High‐resolution climate change simulations for the Jordan River area

For the estimation of future climate conditions in the Jordan River region, the National Center for Atmospheric Research–Penn State University meteorology model in the versions 3.5 and 3.7 driven with boundary data from the Max‐Planck‐Institute for Meteorology and Hadley Centre global circulation models and the Special Report on Emission Scenarios A1B emission scenario has been used. The spatial resolution of the nested dynamic downscaling approach was 18.6 km, and the transient runs were performed for the period 1960–2099. The investigated statistics include mean precipitation, frequency and intensity of wet days and strong precipitation events, as well as mean temperature and heat wave duration index. The results show that the models satisfactorily reproduce the mean temperature and precipitation patterns. The comparison with the observational reference for the period 1961–1990 reveals a bias in the annual mean precipitation ranging from −20% to +17%, with an ensemble mean of −3%. The models show limitations in reproducing the precipitation seasonality. All models underestimate the wet day frequency and show differences in the strong precipitation events. The simulations of the future climate signal indicate an ensemble mean increase of the annual mean temperature of approximately 2.1 K in the period 2031–2060 and 3.7 K for the period 2070–2099 related to the 1961–1991 mean.

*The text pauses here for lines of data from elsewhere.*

Calculated properties

We ran r²SCAN on hexagonal Laves phase zirconium dialuminide and found that its L* is 78, its CIELAB a* (+ red, − green) is 0.00, its b* coordinate in CIELAB colour space is 0.00 and its C*_ab is 1.
We ran r²SCAN on Ta5Mo4Pt [P4/mmm] and found that its L* is 80, its CIELAB a* (+ red, − green) is 2, its b* coordinate in CIELAB colour space is 5 and its C*_ab is 5.
When Ba2RhO4 [I4/mmm] is calculated with r²SCAN, the L* is 48, the CIELAB a* (+ red, − green) is 9, the b* coordinate in CIELAB colour space is 3 and the C*_ab is 9.
We ran r²SCAN on NaNi4P3 [P4/mmm] and found that its L* is 70, its CIELAB a* (+ red, − green) is 13, its b* coordinate in CIELAB colour space is 3 and its C*_ab is 13.
We ran r2SCAN+rVV10 on Ca4La2Sb3O2 [I4/mmm] and found that its L* is 64, its CIELAB a* (+ red, − green) is -6, its b* coordinate in CIELAB colour space is 0.00 and its C*_ab is 6.
We ran r²SCAN on V3S [I-42m] and found that its L* is 83, its CIELAB a* (+ red, − green) is 0.00, its b* coordinate in CIELAB colour space is 2 and its C*_ab is 2.
We ran r²SCAN on La2Co2Sn2C [C2/m] and found that its L* is 73, its CIELAB a* (+ red, − green) is 0.00, its b* coordinate in CIELAB colour space is 2 and its C*_ab is 2.
When CoNi2AgN [P4/mmm] is calculated with r²SCAN, the L* is 72, the CIELAB a* (+ red, − green) is 5, the b* coordinate in CIELAB colour space is 3 and the C*_ab is 6.
We ran r²SCAN on AuInGa3 [P21/m] and found that its L* is 92, its CIELAB a* (+ red, − green) is 0.00, its b* coordinate in CIELAB colour space is 0.00 and its C*_ab is 0.00.
We ran r2SCAN+rVV10 on Sr3CaY3Te8 [R-3m] and found that its L* is 55, its CIELAB a* (+ red, − green) is 3, its b* coordinate in CIELAB colour space is -13 and its C*_ab is 14.
When YMgFe4 [F-43m] is calculated with r²SCAN, the L* is 79, the CIELAB a* (+ red, − green) is 2, the b* coordinate in CIELAB colour space is 3 and the C*_ab is 3.
We ran r²SCAN on ZrIrSn [P-62c] and found that its L* is 77, its CIELAB a* (+ red, − green) is -2, its b* coordinate in CIELAB colour space is 5 and its C*_ab is 5.
When SrPtAs2 [Cmcm] is calculated with r²SCAN, the L* is 74, the CIELAB a* (+ red, − green) is 1, the b* coordinate in CIELAB colour space is 10 and the C*_ab is 10.
We ran r²SCAN on Ta3Nb3Rh2 [Pmm2] and found that its L* is 85, its CIELAB a* (+ red, − green) is -2, its b* coordinate in CIELAB colour space is 0.00 and its C*_ab is 2.
We ran r²SCAN on Sc3NiAl2 [P4/mmm] and found that its L* is 77, its CIELAB a* (+ red, − green) is -2, its b* coordinate in CIELAB colour space is 4 and its C*_ab is 4.
We ran r²SCAN on Sr3IrGa [Pmmn] and found that its L* is 71, its CIELAB a* (+ red, − green) is 4, its b* coordinate in CIELAB colour space is 1 and its C*_ab is 5.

Simulation summary

formula; symmetry; method; remark; E_f [eV/atom]
orthorhombic LaAgTe2 (lanthanum silver telluride); P2_12_12_1, #19; hybrid DFT (HSE06); -; -1.2
YScS4; P-1; DFT (r2SCAN); -; -1.9
tetragonal YCuAu2 intermetallic; P4/mmm, #123; PET-OMAD-S (machine-learned potential); -; -0.4
trigonal WSi5C6; P3m1, #156; DFT (LDA); -; -0.1
rhombohedral CdZnSeTe; R3m, #160; DFT-PBEsol; -; -0.5
orthorhombic Hf4PdZn intermetallic; Cmmm, #65; MACE-MPA-0 (machine-learned potential); -; -0.3
rhombohedral Cu6Se3S; R3, #146; vdW-DF3-opt2; -; -0.1
monoclinic YN2 (yttrium nitride); C2/c, #15; DFT (r2SCAN); -; -1.0
monoclinic LaYO3 (lanthanum yttrium oxide); P2_1/m, #11; N12; doubtful: it includes the strain energy of another functional's geometry; -3.4
rhombohedral FrRuCl6 (francium ruthenium chloride); R-3, #148; DFT (LDA); "not the ground state; doubtful: it includes the strain energy of another functional's geometry"; -1.0
orthorhombic Li2RbPSe2S2; Fmm2, #42; PET-OMat-S (machine-learned potential); -; -0.9
orthorhombic CsCuCdSe2 (cesium copper cadmium selenide); Cmme, #67; TPSS; doubtful: it includes the strain energy of another functional's geometry; -0.7
K2HfCl2I4; C2/m; LAK; doubtful: it includes the strain energy of another functional's geometry; -1.8
tetragonal KLiO (potassium lithium oxide); P4/nmm, #129; DFT (r2SCAN); -; -1.6
monoclinic Co2PtNi2 intermetallic; C2/m, #12; SevenNet-0 (machine-learned potential); -; 0.0
orthorhombic CaYbCo4Ge4 (calcium ytterbium cobalt germanide); Cmmm, #65; rev-vdW-DF2; -; -0.5
monoclinic SrP3 (strontium phosphide); C2/m, #12; DFT-PBEsol; -; -0.7
monoclinic La6N4SeS; C2/m, #12; hybrid DFT (HSE06); -; -1.7
InSb3STeSe4; Cm; rVV10; -; -0.3
tetragonal CdAg5 intermetallic; P4/mmm, #123; mBEEF; -; 0.0
rhombohedral Mg2Ge3S3Se2; R-3m, #166; BLYP; -; -0.8
monoclinic BiSb3Se6; Cm, #8; r²SCAN+D3(BJ); -; -0.3
trigonal ZrN2O6F2; P-3m1, #164; TPSS; doubtful: it includes the strain energy of another functional's geometry; -0.8
tetragonal BeAl2SiAs4; I-42m, #121; DFT-PBEsol; -; -0.3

In the same periods, the annual mean precipitation is simulated to decrease by approximately −11.5% and −20%, respectively, which means a reduction of expected water availability in the Jordan River region. All models show an increase of the heat wave duration index. A significant elevation dependence is present in the simulated future climate signal on both temperature and precipitation. The simulations show an increased coefficient of variation in annual precipitation, indicating that larger interannual precipitation variability can be expected in the future.